Abstract: Before Silent Spring, Rachel Carson wrote three remarkable books that, together, give both intimate and sweeping portraits of the ocean, written in a poetic language that conveys a sense of awe through understanding. Unlike Silent Spring, these books aren't political. But the last of these was published in 1955, and Rachel Carson had clearly sensed by then that the natural world was changing fast, and that we humans were the reason. My talk is less about what we are doing to change the oceans than about what we are doing to change what we are doing to the ocean. Our behavior is mediated by institutions that we devise to change our own behavior. What are these? Do they work? Can they be made to work better? My main focus will be on the establishment of a kind of new property right, the Exclusive Economic Zone. It will be about how this property right came to be adopted, whether and how it helps fisheries conservation, and whether a new change, such as a ban on high seas fishing, would help today.

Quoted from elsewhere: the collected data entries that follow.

Within ML-r²SCAN+U+rVV10, cubic perovskite thallium manganese fluoride is found to have an incompressibility of 82 GPa.
NbRh/BeTe (001) was studied in ML-DFT-r2SCAN, where its interface energy E_int equals 0.9 J/m^2.
Within ML-DFT-HSE06, a LiTlNiF₆(110) slab (P4₂nm) (from the bulk band edges) is found to have an E_vac − E_VBM of 9.8 eV.
KAgPbAs2S5 (P42/nmc) was studied in ML-r²SCAN+rVV10, where its shear elastic modulus equals 13 GPa.
Within ML-r²SCAN+rVV10, the (001) surface of SnO2 (Pnma) is found to have an E_vac − E_VBM of 7.9 eV.
C₉H₆N₂O₂S (P1̄) was studied in ML-DFT-HSE06, where its high-frequency dielectric constant equals 3.3.
Rb2Zn2As3P3O18 (P-42m) was studied in ML-DFT-HSE06, where its estimated bandgap energy equals 5.5 eV.
Within ML-r²SCAN+rVV10, a neutral Ga monovacancy in GaLiBi₂ (Pmmn) (in the gallium-rich limit) is found to have an energy of formation of 0.6 eV.
Within ML-DFT-r2SCAN, Co₈₂Fe₁₃Hf₅ metallic glass (remark: a learned potential made the glass; the modulus is about 15% above a fully relaxed glass's) is found to have a modulus of elasticity in tension of 158 GPa.
a K₂SrSi₇(100) slab (Cmcm) was studied in ML-DFT-r2SCAN, where its E_surf equals 0.4 J/m^2.
K₅Ac₄Hg₄O₁₆F (I4̄) was studied in ML-DFT-r2SCAN, where its estimated bandgap energy equals 1.0 eV.
Within ML-r²SCAN with HSE06 band edges, Cl at the O position in Pb₃ZrTi₂O₉ (Cm) (growth conditions most conducive to defect formation) (remark: further charges may be stable) is found to have a formation energy ΔE_f with the Fermi level at the center of the bandgap of 1.4 eV.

Properties predicted by machine learning for real and hypothetical materials (not calculations)

According to ML-r2SCAN, lanthanum hafnium oxynitride glass (La₀.₅₈Hf₀.₄₂O₀.₈₇₃N₀.₅₅₈) (remark: a learned potential made the glass) has a static relative permittivity εr of 25.2.

At the ML-HSE06 level, La2Cu3O6 (space group Cmmm) shows a predicted band gap of 2.22 eV.

At the ML-r2SCAN+rVV10 level, silver zinc gallium selenide (AgZn₂GaSe₄) (space group #121) shows a hole eff. mass of 0.72 m₀.

According to ML-r2SCAN+rVV10, trigonal CaMg₂Sb₂(0001) on cubic germanium(100), coincidence cell 4 (remark: this method failed a lab check) has an ideal work of separation of 1.02 J/m2.

At the ML-r2SCAN level, Ge and Ca on each other's sites in CaPtGe (space group Pm-3m) (charge: 0) shows a close anti-site pair energy of 2.57 eV.

At the ML-r2SCAN level, the (10-10) surface of MnFe₂Co₃ intermetallic (space group #164) shows an E_surf of 2.89 J/m2.

According to ML-r2SCAN, Hf₀.₈₉B₀.₁₁O₁.₉₄ glass (remark: a learned potential made the glass) has a static relative permittivity εr of 17.7.

At the ML-HSE06 + spin-orbit coupling level, germanium/Si₀.₁₂₅Ge₀.₈₄₃₇₅Sn₀.₀₃₁₂₅, coherently strained to (001)-oriented GaP (remark: this method failed a lab check) shows an electron barrier from the first layer into the second layer of -0.16 eV.

According to ML-r2SCAN, Pd4FeSc3 (space group P4/mmm) has a shear modulus G of 35.7 GPa.

At the ML-r2SCAN+rVV10 level, C₂₀H₁₄O₄ (space group #2) shows a bulk modulus of 14.2 GPa.

According to ML-r2SCAN, NbON (space group #29) has a bulk modulus of 258 GPa.

According to ML-r2SCAN+rVV10 with HSE06 band edges, rhodium(001) on top of lithium gallate (100) has a Schottky barrier to the conduction band of 1.98 eV.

# Output of a DFT surrogate for known or invented materials (not calculations)

According to ML-r²SCAN+rVV10 with HSE06 band edges, germanium substituting for arsenic in As<sub>2</sub>Se<sub>2</sub>S in C2/m, no. 12 (in the growth that favours it most) (remark: further charges may be stable) has a formation energy with Fermi level in mid gap of 0.38 eV. According to ML-DD-r²SCANH with spin-orbit coupling, BIn<sub>26</sub>P<sub>27</sub> in F-43m, no. 216 has an estimated band gap of 1.45 eV. According to ML-r2SCAN meta-GGA, the (11-20) surface of Sr3WO6 in R-3c has a surface energy of 0.83 J/m². At the ML model of a learned potential level, Se-S-Ge glass (24 at.% S and 15 at.% Ge, balance Se) shows a density of 3.51 g/cm³. According to ML-HSE06 with spin-orbit coupling where it matters, averaged at 300 K, over all directions, NaBa<sub>2</sub>La<sub>2</sub>AsSe<sub>4</sub> in C2/m, no. 12 (carriers: holes) has a mean hole mass in HSE06 of 0.90 mₑ. At the ML-r2SCAN meta-GGA level, the neutral sulfur vacancy in ScAsS<sub>3</sub> in Pnma, no. 62 (S-rich) shows a formation energy of 1.57 eV. At the ML model of the study of adsorption in HSE06 (starting from r²SCAN+rVV10's structures) level, CuNi<sub>11</sub>(0001) surface in P-3m1, no. 164 shows an adsorption energy of S by HSE06 of -1.77 eV. At the ML-r2SCAN meta-GGA level, Rb<sub>2</sub>La<sub>3</sub>Al<sub>15</sub>TlRh<sub>3</sub> in Pmma, no. 51 shows a plasma frequency of 2.72 eV. According to ML-r²SCAN+rVV10, the (001) surface of Sr4P2O in I4/mmm (from the bulk band edges) has an ionization energy of 3.44 eV. At the ML-r²SCAN on a learned potential's paths level, sulfur vacancy hopping in CdIn<sub>6</sub>S<sub>10</sub> in Fddd, no. 70 (ion charge: -2, path: the easiest) shows a migration barrier of 1.18 eV. According to ML-HSE06 hybrid DFT, LiNaCrO<sub>4</sub> in P3m1, no. 156 has an estimated band gap of 4.27 eV. At the ML-r²SCAN with HSE06 band edges level, aluminum substituting for germanium in Cd<sub>2</sub>Ge<sub>2</sub>AsP<sub>3</sub> in C2, no. 5 (in the growth that favours it most) (remark: further charges may be stable) shows a formation energy with Fermi level in mid gap of 0.23 eV. At the ML-r2SCAN meta-GGA level, Fe<sub>4</sub>NiPt<sub>3</sub> in I4/mmm, no. 139 shows a shear modulus of 85 GPa. According to ML-r2SCAN meta-GGA, Y<sub>2</sub>S<sub>2</sub>Se in P-1, no. 2 has a bulk modulus of 60 GPa. At the ML-r²SCAN+rVV10 with HSE06 band edges level, the Al (110) [Fm-3m]/Fe<sub>3</sub>Al<sub>2</sub>Si<sub>3</sub> (001) [P-1] interface (remark: this method failed a lab check) shows an electron barrier of 0.77 eV. According to ML-r2SCAN meta-GGA, silicon titanium boron oxide glass (Ti/(Si+Ti+B) = 0.3, B/(Si+Ti+B) = 0.18) (remark: a learned potential made the glass) has a static dielectric constant of 6.32.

Scott Barrett is the Lenfest-Earth Institute Professor of Natural Resource Economics at Columbia University, with appointments in the School of International and Public Affairs and the Earth Institute. He is also Centennial (Visiting) Professor at the London School of Economics. His research shows how international cooperation in managing the environment can be achieved by the strategic design of treaties and related institutions. He lives in Brooklyn and on Cape Cod. For his exceptional accomplishments, he has received many prestigious awards and honors. For example, he has been awarded the Erik Kempe Prize by the European Association of Environmental & Resource Economists, the Publication of Enduring Quality Award by the Association of Environmental & Resource Economists (AERE), and the degree of Doctor of Laws, honoris causa, by the University of Bath. He is a member of the National Academy of Sciences and a fellow of AERE. He is also a Fellow and former chairman of the advisory board of the Beijer Institute of Ecological Economics in the Royal Swedish Academy of Sciences.